_Assignment_
Restate the records in full, so that each line matches the original exactly.

** Input follows **

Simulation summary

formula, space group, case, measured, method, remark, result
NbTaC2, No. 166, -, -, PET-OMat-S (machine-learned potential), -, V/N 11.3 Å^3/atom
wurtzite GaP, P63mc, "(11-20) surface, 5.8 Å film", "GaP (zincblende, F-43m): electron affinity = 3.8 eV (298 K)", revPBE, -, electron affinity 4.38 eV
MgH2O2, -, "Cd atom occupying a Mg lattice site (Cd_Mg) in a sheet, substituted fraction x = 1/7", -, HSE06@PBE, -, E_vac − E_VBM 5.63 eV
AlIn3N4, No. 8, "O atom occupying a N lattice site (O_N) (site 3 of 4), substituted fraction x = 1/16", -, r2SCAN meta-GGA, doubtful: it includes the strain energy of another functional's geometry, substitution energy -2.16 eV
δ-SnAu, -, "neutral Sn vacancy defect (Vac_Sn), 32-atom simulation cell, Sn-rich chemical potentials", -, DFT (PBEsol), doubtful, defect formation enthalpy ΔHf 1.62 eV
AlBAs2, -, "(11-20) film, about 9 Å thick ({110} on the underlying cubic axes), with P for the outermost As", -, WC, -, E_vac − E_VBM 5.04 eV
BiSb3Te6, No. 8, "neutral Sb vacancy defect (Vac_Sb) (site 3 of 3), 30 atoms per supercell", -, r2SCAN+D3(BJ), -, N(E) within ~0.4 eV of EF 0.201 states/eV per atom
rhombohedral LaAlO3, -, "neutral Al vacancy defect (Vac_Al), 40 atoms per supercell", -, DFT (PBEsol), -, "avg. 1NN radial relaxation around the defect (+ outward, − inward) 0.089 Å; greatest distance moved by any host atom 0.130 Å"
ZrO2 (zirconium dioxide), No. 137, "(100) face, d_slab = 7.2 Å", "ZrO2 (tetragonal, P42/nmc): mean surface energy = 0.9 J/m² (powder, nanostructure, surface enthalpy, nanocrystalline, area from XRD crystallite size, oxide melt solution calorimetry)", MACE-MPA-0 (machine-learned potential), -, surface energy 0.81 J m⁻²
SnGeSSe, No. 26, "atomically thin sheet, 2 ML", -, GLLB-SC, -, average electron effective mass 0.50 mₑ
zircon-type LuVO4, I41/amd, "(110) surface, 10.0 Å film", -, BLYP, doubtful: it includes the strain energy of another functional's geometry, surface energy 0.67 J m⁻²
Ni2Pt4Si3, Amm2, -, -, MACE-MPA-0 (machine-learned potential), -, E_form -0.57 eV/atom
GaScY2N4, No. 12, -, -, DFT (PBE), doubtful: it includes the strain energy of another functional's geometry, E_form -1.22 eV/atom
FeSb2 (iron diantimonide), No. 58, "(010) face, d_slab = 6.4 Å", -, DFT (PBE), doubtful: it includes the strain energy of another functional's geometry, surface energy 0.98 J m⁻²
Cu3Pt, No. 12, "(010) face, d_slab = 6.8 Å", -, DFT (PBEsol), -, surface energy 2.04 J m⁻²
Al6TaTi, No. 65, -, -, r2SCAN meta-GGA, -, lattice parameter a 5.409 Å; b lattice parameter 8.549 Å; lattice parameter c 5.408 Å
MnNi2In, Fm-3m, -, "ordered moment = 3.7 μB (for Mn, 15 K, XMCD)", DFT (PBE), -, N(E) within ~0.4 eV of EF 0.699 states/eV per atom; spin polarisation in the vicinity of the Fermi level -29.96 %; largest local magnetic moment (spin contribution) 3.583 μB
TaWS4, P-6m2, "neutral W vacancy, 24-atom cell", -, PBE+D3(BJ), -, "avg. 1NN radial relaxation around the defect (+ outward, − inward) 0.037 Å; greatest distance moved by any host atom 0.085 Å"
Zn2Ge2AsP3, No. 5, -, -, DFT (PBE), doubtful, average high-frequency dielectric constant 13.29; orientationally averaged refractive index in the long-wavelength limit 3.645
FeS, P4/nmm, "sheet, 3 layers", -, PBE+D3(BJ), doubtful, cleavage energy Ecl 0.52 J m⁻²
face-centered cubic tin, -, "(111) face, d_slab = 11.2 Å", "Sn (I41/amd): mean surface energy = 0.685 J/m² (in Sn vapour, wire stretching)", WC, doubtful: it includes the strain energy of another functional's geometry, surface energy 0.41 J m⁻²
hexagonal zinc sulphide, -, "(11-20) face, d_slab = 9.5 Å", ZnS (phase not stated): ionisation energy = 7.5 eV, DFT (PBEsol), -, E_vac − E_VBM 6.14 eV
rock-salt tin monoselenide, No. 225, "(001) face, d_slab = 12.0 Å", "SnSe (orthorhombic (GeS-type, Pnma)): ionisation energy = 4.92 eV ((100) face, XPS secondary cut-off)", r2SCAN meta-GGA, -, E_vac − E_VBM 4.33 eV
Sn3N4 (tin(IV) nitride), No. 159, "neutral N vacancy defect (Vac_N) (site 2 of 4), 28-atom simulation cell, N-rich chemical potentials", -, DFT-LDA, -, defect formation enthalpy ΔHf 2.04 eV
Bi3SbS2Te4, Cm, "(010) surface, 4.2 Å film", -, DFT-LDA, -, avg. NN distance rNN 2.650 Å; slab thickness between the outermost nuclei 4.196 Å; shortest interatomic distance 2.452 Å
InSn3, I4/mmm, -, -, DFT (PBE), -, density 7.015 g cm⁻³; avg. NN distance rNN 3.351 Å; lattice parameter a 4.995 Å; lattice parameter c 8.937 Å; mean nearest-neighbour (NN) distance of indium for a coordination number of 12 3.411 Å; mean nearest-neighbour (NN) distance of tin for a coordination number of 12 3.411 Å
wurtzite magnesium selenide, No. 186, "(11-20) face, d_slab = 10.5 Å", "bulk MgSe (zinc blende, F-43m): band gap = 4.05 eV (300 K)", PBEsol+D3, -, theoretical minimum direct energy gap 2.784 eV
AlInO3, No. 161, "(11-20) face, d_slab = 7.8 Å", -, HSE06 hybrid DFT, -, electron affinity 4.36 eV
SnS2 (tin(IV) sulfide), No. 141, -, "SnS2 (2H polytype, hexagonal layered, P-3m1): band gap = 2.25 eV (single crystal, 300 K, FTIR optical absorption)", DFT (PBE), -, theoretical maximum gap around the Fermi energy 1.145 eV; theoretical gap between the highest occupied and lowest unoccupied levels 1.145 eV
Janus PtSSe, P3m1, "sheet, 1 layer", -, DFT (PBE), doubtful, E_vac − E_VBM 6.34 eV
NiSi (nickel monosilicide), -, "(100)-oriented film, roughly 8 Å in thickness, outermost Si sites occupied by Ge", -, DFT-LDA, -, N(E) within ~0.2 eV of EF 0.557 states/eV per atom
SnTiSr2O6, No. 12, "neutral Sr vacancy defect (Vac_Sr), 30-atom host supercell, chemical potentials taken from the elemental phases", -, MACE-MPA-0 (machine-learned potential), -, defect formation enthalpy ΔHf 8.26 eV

** End of Input **

_Response area_
Simulation summary

formula, space group, case, measured, method, remark, result
NbTaC2, No. 166, -, -, PET-OMat-S (machine-learned potential), -, V/N 11.3 Å^3/atom
wurtzite GaP, P63mc, "(11-20) surface, 5.8 Å film", "GaP (zincblende, F-43m): electron affinity = 3.8 eV (298 K)", revPBE, -, electron affinity 4.38 eV
MgH2O2, -, "Cd atom occupying a Mg lattice site (Cd_Mg) in a sheet, substituted fraction x = 1/7", -, HSE06@PBE, -, E_vac − E_VBM 5.63 eV
AlIn3N4, No. 8, "O atom occupying a N lattice site (O_N) (site 3 of 4), substituted fraction x = 1/16", -, r2SCAN meta-GGA, doubtful: it includes the strain energy of another functional's geometry, substitution energy -2.16 eV
δ-SnAu, -, "neutral Sn vacancy defect (Vac_Sn), 32-atom simulation cell, Sn-rich chemical potentials", -, DFT (PBEsol), doubtful, defect formation enthalpy ΔHf 1.62 eV
AlBAs2, -, "(11-20) film, about 9 Å thick ({110} on the underlying cubic axes), with P for the outermost As", -, WC, -, E_vac − E_VBM 5.04 eV
BiSb3Te6, No. 8, "neutral Sb vacancy defect (Vac_Sb) (site 3 of 3), 30 atoms per supercell", -, r2SCAN+D3(BJ), -, N(E) within ~0.4 eV of EF 0.201 states/eV per atom
rhombohedral LaAlO3, -, "neutral Al vacancy defect (Vac_Al), 40 atoms per supercell", -, DFT (PBEsol), -, "avg. 1NN radial relaxation around the defect (+ outward, − inward) 0.089 Å; greatest distance moved by any host atom 0.130 Å"
ZrO2 (zirconium dioxide), No. 137, "(100) face, d_slab = 7.2 Å", "ZrO2 (tetragonal, P42/nmc): mean surface energy = 0.9 J/m² (powder, nanostructure, surface enthalpy, nanocrystalline, area from XRD crystallite size, oxide melt solution calorimetry)", MACE-MPA-0 (machine-learned potential), -, surface energy 0.81 J m⁻²
SnGeSSe, No. 26, "atomically thin sheet, 2 ML", -, GLLB-SC, -, average electron effective mass 0.50 mₑ
zircon-type LuVO4, I41/amd, "(110) surface, 10.0 Å film", -, BLYP, doubtful: it includes the strain energy of another functional's geometry, surface energy 0.67 J m⁻²
Ni2Pt4Si3, Amm2, -, -, MACE-MPA-0 (machine-learned potential), -, E_form -0.57 eV/atom
GaScY2N4, No. 12, -, -, DFT (PBE), doubtful: it includes the strain energy of another functional's geometry, E_form -1.22 eV/atom
FeSb2 (iron diantimonide), No. 58, "(010) face, d_slab = 6.4 Å", -, DFT (PBE), doubtful: it includes the strain energy of another functional's geometry, surface energy 0.98 J m⁻²
Cu3Pt, No. 12, "(010) face, d_slab = 6.8 Å", -, DFT (PBEsol), -, surface energy 2.04 J m⁻²
Al6TaTi, No. 65, -, -, r2SCAN meta-GGA, -, lattice parameter a 5.409 Å; b lattice parameter 8.549 Å; lattice parameter c 5.408 Å
MnNi2In, Fm-3m, -, "ordered moment = 3.7 μB (for Mn, 15 K, XMCD)", DFT (PBE), -, N(E) within ~0.4 eV of EF 0.699 states/eV per atom; spin polarisation in the vicinity of the Fermi level -29.96 %; largest local magnetic moment (spin contribution) 3.583 μB
TaWS4, P-6m2, "neutral W vacancy, 24-atom cell", -, PBE+D3(BJ), -, "avg. 1NN radial relaxation around the defect (+ outward, − inward) 0.037 Å; greatest distance moved by any host atom 0.085 Å"
Zn2Ge2AsP3, No. 5, -, -, DFT (PBE), doubtful, average high-frequency dielectric constant 13.29; orientationally averaged refractive index in the long-wavelength limit 3.645
FeS, P4/nmm, "sheet, 3 layers", -, PBE+D3(BJ), doubtful, cleavage energy Ecl 0.52 J m⁻²
face-centered cubic tin, -, "(111) face, d_slab = 11.2 Å", "Sn (I41/amd): mean surface energy = 0.685 J/m² (in Sn vapour, wire stretching)", WC, doubtful: it includes the strain energy of another functional's geometry, surface energy 0.41 J m⁻²
hexagonal zinc sulphide, -, "(11-20) face, d_slab = 9.5 Å", ZnS (phase not stated): ionisation energy = 7.5 eV, DFT (PBEsol), -, E_vac − E_VBM 6.14 eV
rock-salt tin monoselenide, No. 225, "(001) face, d_slab = 12.0 Å", "SnSe (orthorhombic (GeS-type, Pnma)): ionisation energy = 4.92 eV ((100) face, XPS secondary cut-off)", r2SCAN meta-GGA, -, E_vac − E_VBM 4.33 eV
Sn3N4 (tin(IV) nitride), No. 159, "neutral N vacancy defect (Vac_N) (site 2 of 4), 28-atom simulation cell, N-rich chemical potentials", -, DFT-LDA, -, defect formation enthalpy ΔHf 2.04 eV
Bi3SbS2Te4, Cm, "(010) surface, 4.2 Å film", -, DFT-LDA, -, avg. NN distance rNN 2.650 Å; slab thickness between the outermost nuclei 4.196 Å; shortest interatomic distance 2.452 Å
InSn3, I4/mmm, -, -, DFT (PBE), -, density 7.015 g cm⁻³; avg. NN distance rNN 3.351 Å; lattice parameter a 4.995 Å; lattice parameter c 8.937 Å; mean nearest-neighbour (NN) distance of indium for a coordination number of 12 3.411 Å; mean nearest-neighbour (NN) distance of tin for a coordination number of 12 3.411 Å
wurtzite magnesium selenide, No. 186, "(11-20) face, d_slab = 10.5 Å", "bulk MgSe (zinc blende, F-43m): band gap = 4.05 eV (300 K)", PBEsol+D3, -, theoretical minimum direct energy gap 2.784 eV
AlInO3, No. 161, "(11-20) face, d_slab = 7.8 Å", -, HSE06 hybrid DFT, -, electron affinity 4.36 eV
SnS2 (tin(IV) sulfide), No. 141, -, "SnS2 (2H polytype, hexagonal layered, P-3m1): band gap = 2.25 eV (single crystal, 300 K, FTIR optical absorption)", DFT (PBE), -, theoretical maximum gap around the Fermi energy 1.145 eV; theoretical gap between the highest occupied and lowest unoccupied levels 1.145 eV
Janus PtSSe, P3m1, "sheet, 1 layer", -, DFT (PBE), doubtful, E_vac − E_VBM 6.34 eV
NiSi (nickel monosilicide), -, "(100)-oriented film, roughly 8 Å in thickness, outermost Si sites occupied by Ge", -, DFT-LDA, -, N(E) within ~0.2 eV of EF 0.557 states/eV per atom
SnTiSr2O6, No. 12, "neutral Sr vacancy defect (Vac_Sr), 30-atom host supercell, chemical potentials taken from the elemental phases", -, MACE-MPA-0 (machine-learned potential), -, defect formation enthalpy ΔHf 8.26 eV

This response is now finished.